A second set of provisions from the CARD Act, which was signed in May, would affect how lenders earn money through fee or rate increase restrictions, specifically on existing balances.
This would mean card companies will concentrate more on less risky borrowers - those with untainted payment records. Because of this refocusing, those borrowers with tainted payment histories would eventually into the arms of payday lenders. These lenders charge rates of up to 400 percent annually for short-term loans.
These payday lending firms have been filling in the gap for borrowers searching for an alternative to credit cards but would still not be willing to give up their family-treasured valuables to pawnshops.
These firms' earnings have clearly shown this trend. Companies such as Cash America disclosed that fourth-quarter profits doubled, reaching $33.7 million, after writing high amounts of cash advances and outstanding pawn loans. Advance America, on the other hand, reported that fourth quarter profits tripled to $19.8 million due to its high-performing cash advance services and prepaid cards.
Officials from both companies say that they had been luring more customers, who previously sought for credit cards and bank loans for their personal finance needs. According to them, a wider range of Americans are now opting for payday advances. Their customers' demographics, they say, have also expanded. Average incomes of these customers rose from $41,000 to $50,000 and their median household income have reached $75,000.
The payday loan options have been a growing option for small to medium-income Americans. These are short-term loans, which normally on a two-week term with balances from $300 to $500. Currently, the payday loan industry is worth $27 billion in annual loan income.
However, these payday loans have their trappings. Regulators and consumerists have warned people on how these firms charge excessive interest rates and fees. Though some states have tried to implement certain restrictions on the industry, no concrete legislation or policy has been put forward.
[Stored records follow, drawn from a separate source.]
At the DFT-PBEsol level, Cr$_{3}$S$_{4}$(001) surface (C2/m) (5.2 Å thin film) (remark: not the ground state) shows a density of states within about 0.2 eV of the Fermi level of 0.702 states/eV per atom, a spin polarisation near the Fermi level of 14.74 % and a largest spin moment on one atom of 1.286 μB.
According to DFT (LDA), ordered Si$_{0.5}$Ge$_{2.5}$C (P$\bar{4}$2m) (remark: doubtful) has a density of states within about 0.4 eV of the Fermi level of 0.089 states/eV per atom.
According to DFT-PBEsol, a neutral In vacancy defect (Vac$_\text{In}$) in TlInS$_{2}$-II (R$\bar{3}$m) (28 atoms per supercell, pure elements as reference) has a formation energy of 4.18 eV.
According to LDA (VWN), ScSbSeTe2 (R3m) has a calculated band gap of 0.00 eV.
According to DFT (LDA), C49 ZrSi$_{2}$(110) surface (10.7 Å thin film) has a work function of 3.40 eV. Experiment gives ZrSi2 (Cmcm) a work function of 3.95 eV.
According to r2SCAN+D3(BJ)-ATM, a neutral Sn interstitial (Sn$_\text{i}$) in NbSnS$_{4}$ (P2/m) (24-site supercell) has a density of states within about 0.4 eV of the Fermi level of 0.314 states/eV per atom.
According to DFT-r2SCAN, LaNi$_{2}$P$_{2}$ (I4/mmm) has a formation energy of -1.06 eV/atom.
According to PET-OMat-S (machine-learned potential), a 2D sheet of SnBiSbTe$_{4}$ (C2/m) (1 ML) (remark: doubtful: it includes the strain energy of another functional's geometry) has a formation energy of -0.21 eV/atom.
At the DFT-PBEsol level, ε-TiO(10$\bar{1}$1) surface (7.1 Å thin film) shows a work function of 3.54 eV. In experiments on TiO (phase not stated), the work function is 4.7 eV (photoemission spectroscopy).
According to PBEsol+U, Ti$_{2}$GeO$_{6}$ (C222) (remark: doubtful: it includes the strain energy of another functional's geometry) has an energy of mixing from TiO2 and GeO2 in the P6222 structure of -20.79 meV/atom.
According to PET-OMat-S (machine-learned potential), In$_{6}$AlGaN$_{8}$ (Cm) (remark: doubtful: the cell and its end members may not have kept one structure) has an energy of mixing from In3AlN4 and In3GaN4 in the C2/m structure of 0.692 meV/atom.
According to HSEsol, rock-salt SnTe(001) surface (Fm$\bar{3}$m) (16.0 Å thin film) has a calculated smallest direct gap of 0.575 eV. Experimentally, bulk SnTe (NaCl type, Fm-3m) has a band gap of 0.18 eV (300 K).
According to MACE-MPA-0+D3(BJ) (machine-learned potential), Hf$_{2}$AsO$_{2}$Cl (P2$_{1}$) has a bulk modulus of 124 GPa.
According to DFT-PBEsol, Zn$_{3}$Ag (Imm2) has a volume of 14.6 Å³/atom.
According to DFT-r2SCAN, the neutral B interstitial (B$_\text{i}$) in Zr$_{3}$Ti$_{2}$Si$_{3}$ (P6$_{3}$/mcm) (32-site supercell) has a density of states within about 0.4 eV of the Fermi level of 0.563 states/eV per atom.
At the DFT (LDA) level, a sheet of Hf2TiS6 (C2/m) (2 layers) shows an electron affinity of 5.85 eV.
Crystal, Space group, Case, Theory, Result
SnGe, P3m1, "(11-20) surface, 6.5 Å film, hydrogen-capped", r2SCAN, electron affinity 3.68 eV
M'-yttrium orthotantalate, -, "neutral vacancy on the Ta sublattice, vs. pure elements, 24 atoms/cell", SevenNet-l3i5 (machine-learned potential), defect formation energy 17.11 eV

But still, a large exodus to these payday loan companies due to the upcoming restrictions is unlikely to happen right away. Some analysts say that people are not likely to dump their credit cards for short term loans for retail shopping. No one could replace that plastic card with a check at the counter.
With the new law's restrictions on credit card companies to charge fees depending on a borrower's risk profile, these lenders are unlikely to provide any line of credit for them. As such, payday lenders are the only ones they've got.